* _TASK_
List, in order, all the passages that appear inside quotation marks in the text below on early press coverage of D&D.

[[ TEXT SECTION open ]]

Friday, December 29, 2017
D&D in the News (1976): The Duke and the Evil Balrog
Early press about D&D rarely has the luxury of wading deep into the play of ongoing campaigns. That is what makes this piece by Philip Hilts in the Washington Post from August 9, 1976 so remarkable. It is a lengthy piece, with a lengthy title: "War Games, Tolkien, and the Fantastic Conflict Between the Duke and the Evil Balrog Masked by his Phantasm." This glimpse into the play of early adopters in Washington D.C. is especially fascinating because it shows D&D played as a wargame, with the players providing opposition to each other, and the dungeon master acting as a neutral arbiter between them.
The piece is ostensibly a local-interest profile of a hobby shop in Bethesda called the Grenadier and its owner, Rick Sheridan. But the reporter's attention is immediately drawn to the remarkable game being played there on Thursday nights. Hilts gets a lot of the details and flavor just right: "the players choose a Tolkienic character at the beginning of the game and become that character for the duration of the adventure." He has the Dungeon Master asking the signature question, "What do you do?"
Hilts records that it was a large group, and one with significant female participation: "thirteen players, five of them women." Having so many players enabled the crew at the Grenadier to take on the parts both of heroes invading the dungeon and of the key villains below. So our intrepid reporter witnessed the conflict between Duke Richard, played by Sheridan, and a Balrog played by someone identified as Carl. The Balrog had wounded the Duke earlier, but after drinking a Potion of Heroism from a magic pool, the Duke had returned to seek revenge. In another indication of how wargaming principles lingered in OD&D play, we hear that Richard commands a significant following of retainers, both warriors and wizards, and that the Balrog also has a posse of orc followers. Richard's hirelings immediate desert him when he charges foolishly at his adversary.

[[ TEXT SECTION closed ]]
[[ DATA EXTRACT open ]]

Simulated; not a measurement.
{"formula": "Ti5NbC5", "space_group": "C2/m", "property": "orbital make-up of the electronic states", "method": {"name": "r²SCAN, with Löwdin's projections of the states", "program": "our DFT code", "known_error": "In our tests on 61 crystals, our DFT code and VASP agreed within 0.05 eV on a centre and 1 point on a share nine times in ten, but another choice of orbitals often changes a share by 10 to 60% of itself, and typically moves a centre by 0.1 eV, or by 0.3 for an early metal's d and 0.7 for a metal's p."}, "notes": ["Our DFT code projects the states on free atoms' orbitals, made orthogonal by Löwdin's method, and our own script averages over energy, so counts and shares are approximate.", "A shell's centre is the mean energy of the middle 80% of its filled states, over all its element's atoms, and its marks are the means around their 10% and 90% points. Its count includes its share of the bonds, so a formally empty shell has one too.", "Energies are from the Fermi level, and states are counted down to −17 eV. A shell may have gaps between its marks, so its centre is a mean and needn't be a level. Weight in a distant band can pull a mark far out, and the centre too.", "Densities of states are of both spins, and are converged to about 5%, except beside narrow peaks and in dips. Those at the Fermi level are averaged over about 0.1 eV, so beside a steep edge they take in its tail.", "The rest of the states lies in shells that aren't named, such as most elements' outer s, or in no orbital, as between the atoms. Most metals' empty p shells aren't projected on, so their neighbours' counts and shares take in part of that weight."], "structure": {"cell": {"a": 9.738, "b": 4.353, "c": 6.166, "beta": 108.46}, "sites": [["Ti", "2a", 0, 0, 0], ["Ti", "4i", 0.3221, 0, 0.1695], ["Ti", "4i", 0.3288, 0, 0.6532], ["Nb", "2c", 0, 0, 0.5], ["C", "2d", 0, 0.5, 0.5], ["C", "4i", 0.1683, 0, 0.3298], ["C", "4i", 0.1684, 0, 0.8395]], "relaxed_in": "r²SCAN", "starting_structure": "a calculated one from the Alexandria database"}, "values": {"filled_shells": {"Ti 3d": {"electrons_per_atom": 2.7, "centre_eV": -2.89, "lower_mark_eV": null, "upper_mark_eV": -0.6}, "Nb 4d": {"electrons_per_atom": 3.9, "centre_eV": null, "lower_mark_eV": null, "upper_mark_eV": -1.7}, "C 2p": {"electrons_per_atom": 3.3, "centre_eV": -3.58, "lower_mark_eV": -5.3, "upper_mark_eV": -1.9}}, "states_at_the_fermi_level_per_eV_per_atom": 0.34, "mean_states_per_eV_per_atom_in_ranges_from_the_fermi_level": {"−1.5 to 0 eV": 0.31, "−0.3 to 0 eV": 0.29, "0 to 0.3 eV": 0.41, "0 to 1.5 eV": 0.45}, "shares_at_the_fermi_level_percent": {"Ti 3d": 77, "C 2p": 14, "Nb 4d": 6, "the rest": 3}, "states_at_the_fermi_level_per_eV_per_atom_of_its_element": {"Ti 3d": 0.58, "Nb 4d": 0.23, "C 2p": 0.11}}, "ground_state": {"method": "r²SCAN", "program": "our DFT code", "energy_above_hull_meV_per_atom": 32, "magnetic_order": "none"}, "notes_on_the_results": {"notes": ["Part of Nb 4d lies far down, among the s bands, which pull its lower mark down to −10.3 eV, and can pull its centre too, which comes out at −4.45 eV, so neither is given as a value.", "Part of Ti 3d lies far down, among the s bands, which pull its lower mark down to −7.6 eV, so that isn't given as a value.", "Within 1.5 eV of the Fermi level the density of states, per eV and atom and averaged over about 0.1 eV, is highest (0.55) at the upper end of that range. Within 1.5 eV of the Fermi level it is lowest (0.19) at −0.80 eV."]}, "run_times": {"this_property": ["Our DFT code, r²SCAN single point with density of states (11 atoms, 486 k-points, 3,179-point k-mesh for the density of states): 34 s on 16 vCPUs (AMD EPYC)."]}}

[[ DATA EXTRACT closed ]]

* _WRITTEN SOLUTION_
- "War Games, Tolkien, and the Fantastic Conflict Between the Duke and the Evil Balrog Masked by his Phantasm."
- "the players choose a Tolkienic character at the beginning of the game and become that character for the duration of the adventure."
- "What do you do?"
- "thirteen players, five of them women."